Home is Where the Financial Hell Resides

Article on front page of the AZ Republic regarding the increasing number of foreclosures.

Key graph:

"It has become more of an equity problem than a subprime problem," said Tom Ruff, a real-estate analyst with Information Market.

Some thoughts...

Two years ago, a couple bought the house down my street for $575,000. The house is back on the market for $399,000. That means that given closing costs in the neighborhood of $30,000 or so that the couple in question is around $200,000 underwater.

I am a big fan of honoring one's financial responsibilities, but that couple isn't seeing positive equity in that house until well after the end of the second Obama Administration. They also put little money down. So why not hand the keys back to the bank and walk away? Why not give into foreclosure?

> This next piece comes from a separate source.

[-6.388, -10.957, 10.428], [-3.271, -8.691, 11.177], [-6.528, -4.502, 11.339], [-5.475, -7.541, 11.351], [-0.822, -1.382, 11.369], [-4.424, -10.572, 11.421], [-2.509, -6.624, 11.7], [-7.522, -9.729, 11.86], [-3.707, -0.388, 11.93], [-3.102, -3.443, 11.967], [-6.58, -6.176, 12.663], [-4.85, -12.284, 12.745], [-1.122, -3.047, 12.732], [-5.66, -9.229, 12.753], [-4.511, -5.592, 13.518], [-5.321, -2.516, 13.571], [-3.716, -8.676, 13.566], [-9.044, -11.732, 13.604], [-6.678, -7.798, 14.074], [-1.315, -4.754, 14.111], [-5.856, -10.884, 14.141], [-2.029, -1.619, 14.154], [-3.9, -10.352, 14.996], [-4.723, -7.279, 14.941], [-6.232, -1.128, 15.004], [-5.517, -4.217, 14.967], [-8.108, -9.815, 15.83], [-2.758, -6.773, 15.806], [-4.271, -0.591, 15.814], [-3.547, -3.694, 15.788], [-4.916, -8.963, 16.372], [-5.702, -5.909, 16.362], [-4.11, -12.039, 16.414], [-6.436, -2.823, 16.419], [-8.296, -11.504, 17.228], [-2.951, -8.439, 17.232], [-4.477, -2.305, 17.219], [-3.742, -5.388, 17.202], [-6.34, -10.941, 18.062], [-7.144, -7.943, 18.119], [-2.534, -1.756, 18.02], [-1.776, -4.915, 18.045]]}}, {"contact_face": "(10-11)", "contact_strains_percent": [7.0, 1.2], "area_angstrom2": 56.9, "formula": "C77Si61Ta36", "electron_barrier_eV": 0.52, "hole_barrier_eV": 1.7, "interface_energy_J_per_m2": 2.47, "k_mesh": [6, 4, 1], "largest_force_eV_per_angstrom": 0.077, "relaxation_settled": true, "thickest_mixed_layer_angstrom": 0.0, "contact_atoms": 54, "contact_atoms_over_3.6_angstrom_from_the_semiconductors": 33, "structure_from_the_learned_potential": {"lattice_angstrom": [[-6.157, 0.0, 0.0], [-3.079, -9.236, 0.0], [-4.023, -4.047, 35.954]], "species": ["Ta", "Ta", "Ta", "Ta", "Ta", "Ta", "C", "C", "C", "Ta", "Ta", "Ta", "Ta", "Ta", "Ta", "Si", "C", "C", "C", "C", "C", "Si", "Si", "Si", "Si", "Si", "Si", "C", "C", "C", "C", "C", "C", "Si", "Si", "Si", "Si", "Si", "Si", "C", "C", "C", "C", "C", "C", "Si", "Si", "Si", "Si", "Si", "Si", "C", "C", "C", "C", "C", "C", "Si", "Si", "Si", "Si", "Si", "Si", "C", "C", "C", "C", "C", "C", "Si", "Si", "Si", "Si", "Si", "Si", "C", "C", "C", "C", "C", "C", "Si", "Si", "Si", "Si", "Si", "Si", "C", "C", "C", "C", "C", "C", "Si", "Si", "Si", "Si", "Si", "Si", "C", "C", "C", "C", "C", "C", "Si", "Si", "Si", "Si", "Si", "Si", "C", "C", "C", "C", "C", "C", "Si", "Si", "Si", "Si", "Si", "Si", "C", "C", "C", "C", "C", "C", "Si", "Si", "Si", "Si", "Si", "Si", "C", "C", "C", "Ta", "Ta", "Ta", "Ta", "Ta", "Ta", "C", "C", "C", "Ta", "Ta", "Ta", "Ta", "Ta", "Ta", "C", "C", "C", "Ta", "Ta", "Ta", "Ta", "Ta", "Ta", "C", "C", "C", "Ta", "Ta", "Ta", "Ta", "Ta", "Ta", "C", "C", "C"], "cartesian_positions_angstrom": [[-6.419, -2.003, -15.557], [-4.411, -8.183, -15.55], [-5.4, -5.042, -15.512], [-3.364, -1.244, -15.165], [-7.401, -7.381, -15.067], [-2.197, -4.293, -14.956], [-1.414, -0.638, -14.19], [-5.49, -6.866, -14.164], [-6.376, -3.694, -14.089], [-3.553, -6.427, -13.337], [-8.811, -9.215, -13.188], [-4.597, -2.855, -13.078], [-1.462, -2.274, -12.889], [-5.97, -8.831, -12.832], [-6.292, -5.546, -12.678], [-2.588, -4.442, -12.232], [-4.393, -4.803, -11.948], [-3.135, -7.713, -11.602], [-6.044, -1.656, -11.575], [-3.005, -1.456, -11.518], [-6.189, -7.377, -11.364], [-7.762, -7.663, -10.454], [-4.552, -1.524, -10.442], [-4.606, -7.63, -10.421], [-1.478, -1.529, -10.352], [-4.948, -4.648, -10.222], [-7.406, -4.64, -10.216], [-7.696, -9.218, -9.323], [-4.589, -9.202, -9.31], [-4.615, -3.052, -9.28], [-1.515, -3.048, -9.236], [-7.755, -6.186, -9.226], [-4.627, -6.175, -9.208], [-6.154, -9.229, -8.218], [-9.218, -9.219, -8.198], [-3.077, -3.083, -8.184], [-6.184, -6.192, -8.144], [-6.138, -3.047, -8.144], [-3.1, -6.147, -8.142], [-3.077, -1.532, -7.108], [-6.159, -4.616, -7.082], [-6.149, -1.512, -7.079], [-3.081, -7.699, -7.076], [-6.164, -7.723, -7.074], [-3.083, -4.604, -7.072], [-1.54, -1.53, -5.998], [-4.609, -1.528, -5.994], [-4.62, -7.706, -5.989], [-1.54, -4.611, -5.987], [-7.701, -7.704, -5.986], [-4.621, -4.615, -5.985], [-1.539, -3.072, -4.904], [-1.541, -0.002, -4.898], [-4.618, -3.073, -4.903], [-4.617, -0.0, -4.895], [-7.696, -6.156, -4.903], [-4.619, -6.159, -4.903], [-6.157, -6.157, -3.81], [-6.157, -3.079, -3.81], [-3.079, -6.157, -3.81], [-3.079, -3.079, -3.81], [-3.079, 0.0, -3.81], [0.0, 0.0, -3.81], [-6.157, -4.618, -2.721], [-6.157, -1.539, -2.721], [-3.079, -4.618, -2.721], [-3.079, -1.539, -2.721], [-6.157, -7.696, -2.721], [-3.079, -7.696, -2.721], [-4.618, -7.696, -1.633], [-4.618, -4.618, -1.633], [-7.696, -7.696, -1.633], [-1.539, -4.618, -1.633], [-1.539, -1.539, -1.633], [-4.618, -1.539, -1.633], [-4.618, -6.157, -0.544], [-4.618, -3.079, -0.544], [-7.696, -6.157, -0.544], [-1.539, -3.079, -0.544], [-1.539, 0.0, -0.544], [-4.618, 0.0, -0.544], [-3.079, -9.236, 0.544], [-3.079, -6.157, 0.544], [-6.157, -9.236, 0.544], [-6.157, -6.157, 0.544], [-6.157, -3.079, 0.544], [-3.079, -3.079, 0.544], [-3.079, -7.696, 1.633], [-3.079, -4.618, 1.633], [-6.157, -7.696, 1.633], [-6.157, -4.618, 1.633], [-6.157, -1.539, 1.633], [-3.079, -1.539, 1.633], [-4.618, -1.539, 2.721], [-7.696, -7.696, 2.721], [-1.539, -1.539, 2.721], [-4.618, -7.696, 2.721], [-4.618, -4.618, 2.721], [-1.539, -4.618, 2.721], [-7.696, -9.236, 3.81], [-7.696, -6.157, 3.81], [-4.618, -9.236, 3.81], [-4.618, -6.157, 3.81], [-4.618, -3.079, 3.81], [-1.539, -3.079, 3.81], [-3.078, -3.08, 4.901], [-6.157, -9.243, 4.902], [-6.157, -3.078, 4.897], [-3.076, -9.245, 4.898], [-3.077, -6.153, 4.896], [-6.159, -6.154, 4.898], [-3.068, -7.7, 5.97], [-6.154, -7.696, 5.98], [-6.177, -4.607, 5.992], [-3.083, -4.612, 5.999], [-6.148, -1.553, 6.002], [-3.076, -1.552, 6.006], [-4.601, -7.702, 7.047], [-7.698, -7.687, 7.061], [-4.638, -4.609, 7.066], [-1.529, -1.569, 7.088], [-1.55, -4.624, 7.101], [-4.612, -1.536, 7.104], [-4.636, -6.153, 8.108], [-1.473, -0.026, 8.111], [-7.64, -9.202, 8.165], [-7.713, -6.173, 8.178], [-4.654, -3.075, 8.207], [-1.57, -3.09, 8.248], [-6.057, -9.17, 9.216], [-6.146, -6.226, 9.221], [-9.192, -9.166, 9.257], [-3.14, -6.08, 9.269], [-3.131, -3.275, 9.314], [-6.192, -3.132, 9.374], [-5.703, -7.768, 10.372], [-6.305, -4.82, 10.414], [-3.261, -2.496, 11.165], [-5.456, -1.412, 11.366], [-3.6, -7.555, 11.359], [-4.346, -4.396, 11.416], [-2.544, -0.503, 11.716], [-1.308, -3.604, 11.833], [-6.496, -6.592, 11.92], [-0.528, -0.039, 12.653], [-4.579, -6.146, 12.723], [-5.623, -3.082, 12.765], [-7.79, -8.693, 13.556], [-3.677, -2.527, 13.584], [-2.639, -5.6, 13.589], [-4.655, -7.89, 14.098], [-5.675, -4.778, 14.139], [-6.739, -1.682, 14.081], [-4.793, -1.169, 14.977], [-2.748, -7.337, 14.976], [-3.754, -4.242, 14.997], [-2.872, -0.623, 15.856], [-6.973, -6.794, 15.821], [-1.844, -3.697, 15.847], [-8.965, -9.054, 16.37], [-3.836, -5.979, 16.376], [-4.867, -2.879, 16.387], [-2.943, -2.334, 17.256], [-7.037, -8.515, 17.25], [-1.913, -5.43, 17.229], [-1.014, -1.798, 18.118], [-5.115, -7.964, 18.134], [-6.142, -4.881, 18.095], [-4.028, -0.983, 18.685], [-8.128, -7.166, 18.617], [-3.03, -4.076, 18.622], [-7.269, -3.525, 19.481], [-2.084, -0.432, 19.548], [-6.203, -6.631, 19.508]]}, "structure_relaxed_in_r2scan": {"lattice_angstrom": [[-6.157, 0.0, 0.0], [-3.079, -9.236, 0.0], [-4.038, -4.112, 35.927]], "species": ["Ta", "Ta", "Ta", "Ta", "Ta", "Ta", "C", "C", "C", "Ta", "Ta", "Ta", "Ta", "Ta", 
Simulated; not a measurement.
{"formula": "SrMgGaSn2", "space_group": "I-4m2", "property": "relaxed structure and formation energy", "method": {"name": "r²SCAN", "program": "dft", "known_error": "On alloys and other crystals with few anions or none in our tests, it missed measured formation enthalpies by 0.05 eV per atom and volumes by 1.5% on average. Its competing phases and elements may have used any of our builds. Put on one zero, their energies agreed within 0.13 meV per atom in nine of ten, but about one magnetic run in fifty ended in another state."}, "notes": ["A learned potential took the relaxation's first steps, and DFT finished it. No distortion of lower symmetry was looked for, except any that an order of spins or orbitals brings, so the crystal may be unstable against one.", "The values with spin–orbit coupling rest on a further run, with no atom moved. All the others leave it out.", "The hull is built from a list of measured and predicted phases of these elements, in the same method. Most of those were relaxed by a learned potential and then loosely by DFT, which in a few left the potential's cell as it was.", "The states at the Fermi level are averaged over about 0.1 eV.", "Our list of phases has no other structure of this formula, so none was compared.", "r²SCAN puts grey tin, the reference for Sn, about 0.1 eV per atom too far below white tin, the metal (against the real difference in Mehl et al., arXiv:2010.07168). So a metal's formation energy can be about 0.1 eV too high for each Sn atom, as our fit to measured intermetallics also finds, with a wide scatter. That changes its energy above the hull only where elemental Sn is a competing phase."], "structure": {"cell": {"a": 4.53, "c": 13.26}, "sites": [["Sr", "2a", 0, 0, 0], ["Mg", "2c", 0, 0.5, 0.25], ["Ga", "2d", 0, 0.5, 0.75], ["Sn", "4e", 0, 0, 0.3841]], "relaxed_in": "r²SCAN", "before_relaxation": {"source": "a calculated one from the Alexandria database", "space_group": "I-4m2", "cell": {"a": 4.56, "c": 13.37}, "sites": [["Sr", "2a", 0, 0, 0], ["Mg", "2c", 0, 0.5, 0.25], ["Ga", "2d", 0, 0.5, 0.75], ["Sn", "4e", 0, 0, 0.3857]]}}, "values": {"formation_energy_eV_per_atom": -0.384, "energy_above_hull_meV_per_atom": 85, "cohesive_energy_eV_per_atom": 2.96, "band_gap_eV": 0.0, "states_at_fermi_level_per_eV_per_atom": 0.33, "unenhanced_sommerfeld_coefficient_mJ_per_K2_per_mol_of_atoms": 0.78, "density_g_per_cm3": 5.12, "volume_Å3_per_atom": 27.21, "magnetic_order": "none", "formation_energy_with_spin_orbit_eV_per_atom": -0.386, "band_gap_with_spin_orbit_eV": 0.0, "states_at_fermi_level_with_spin_orbit_per_eV_per_atom": 0.32, "dimensions_of_bonding": 3, "is_polar": false, "nearest_neighbours_Å": {"Ga–Sn": 2.88, "Mg–Sn": 2.88, "Sr–Sn": 3.55}, "neighbours": {"Sr": "8 Sn at 3.55 Å, 4 Mg at 4.01 Å and 4 Ga at 4.01 Å", "Mg": "4 Sn at 2.88 Å, 4 Ga at 3.20 Å and 4 Sr at 4.01 Å", "Ga": "4 Sn at 2.88 Å, 4 Mg at 3.20 Å and 4 Sr at 4.01 Å", "Sn": "2 Mg at 2.88 Å, 2 Ga at 2.88 Å, 1 Sn at 3.07 Å and 4 Sr at 3.55 Å"}, "lowest_mixture_of_other_formulas": [{"formula": "SrSn2", "space_group": "P6_3mc", "share_of_atoms": 0.45, "formation_energy_eV_per_atom": -0.604, "structure_is_by_analogy": true}, {"formula": "Mg2Sn", "space_group": "Fm-3m", "share_of_atoms": 0.3, "formation_energy_eV_per_atom": -0.26, "structure_is_from": "the Materials Project"}, {"formula": "SrGa4", "space_group": "I4/mmm", "share_of_atoms": 0.25, "formation_energy_eV_per_atom": -0.479, "structure_is_from": "the Materials Project"}], "energy_above_that_mixture_meV_per_atom": 85}, "notes_on_the_results": {"notes": ["The formation energy is relative to fcc Sr (ferromagnetic in r²SCAN, unlike the real metal; the moments lower that metal by about 8 meV per Sr atom), hcp Mg, α-Ga and grey Sn.", "No moments survive from a start with parallel spins."]}, "run_times": {"relaxation_and_ground_state": ["The learned potential PET-MAD, first guess at the structure, which DFT may not use (5 atoms): 12 s on 4 vCPUs (AMD EPYC).", "r²SCAN single point, 4 runs (5 atoms): from 5 s (243 k-points, light settings) to 17 s (800 k-points) on 4 vCPUs (AMD EPYC), summing to 40 s.", "r²SCAN relaxation (5 atoms, 256 k-points, 4 steps): 14 s on 4 vCPUs (AMD EPYC).", "r²SCAN relaxation (5 atoms, 800 k-points, 5 steps): 11 s on 16 vCPUs (AMD EPYC).", "r²SCAN single point with band energies (5 atoms, 400 k-points, bands at 153 k-points): 11 s on 4 vCPUs (AMD EPYC).", "r²SCAN single point with density of states (5 atoms, 147 k-points, 1,176-point k-mesh for the density of states): 9 s on 4 vCPUs (AMD EPYC).", "r²SCAN+SOC single point with density of states (5 atoms, 147 k-points, 1,176-point k-mesh for the density of states): 16 s on 16 vCPUs (AMD EPYC).", "Together these used 13 vCPU-minutes."]}}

In fact there are several houses in my immediate neighborhood where the resident families are facing similar situations of negative equity. Why shouldn't there be a mass default on mortgages?

A bunch of economists from the Federal Reserve Bank of Boston say that based on past evidence, that they don't expect such a mass default. Looking at the history of similar drop in housing value in Massachusetts in the 1990s, they state that negative equity must be accompanied by cash-flow problems significant enough to impact the family's ability to pay the mortgage. Otherwise they contend that the family will stay put due to other factors such as desire to remain in the community and keep their kids in the same school.

A piece last year from the W.P. Carey School of Business at ASU wondered by the high rate of foreclosure wasn't accompanied by a similar rise in bankruptcies. One possible reason? Houses aren't owned by the same people who reside there...

W. P. Carey School Research Economist Dawn McLaren said that in the bubble areas, where housing appreciation -- and, now, depreciation and foreclosures -- was highest, 20 to 30 percent of homes were owned by investors.

And now, a lot of the homes that are being foreclosed on are owned by investors, said Haines.

So here's my question... with foreclosures hitting record levels in the Valley how many of the properties are owned by investors and how many are because of negative equity instead of cash flow issues?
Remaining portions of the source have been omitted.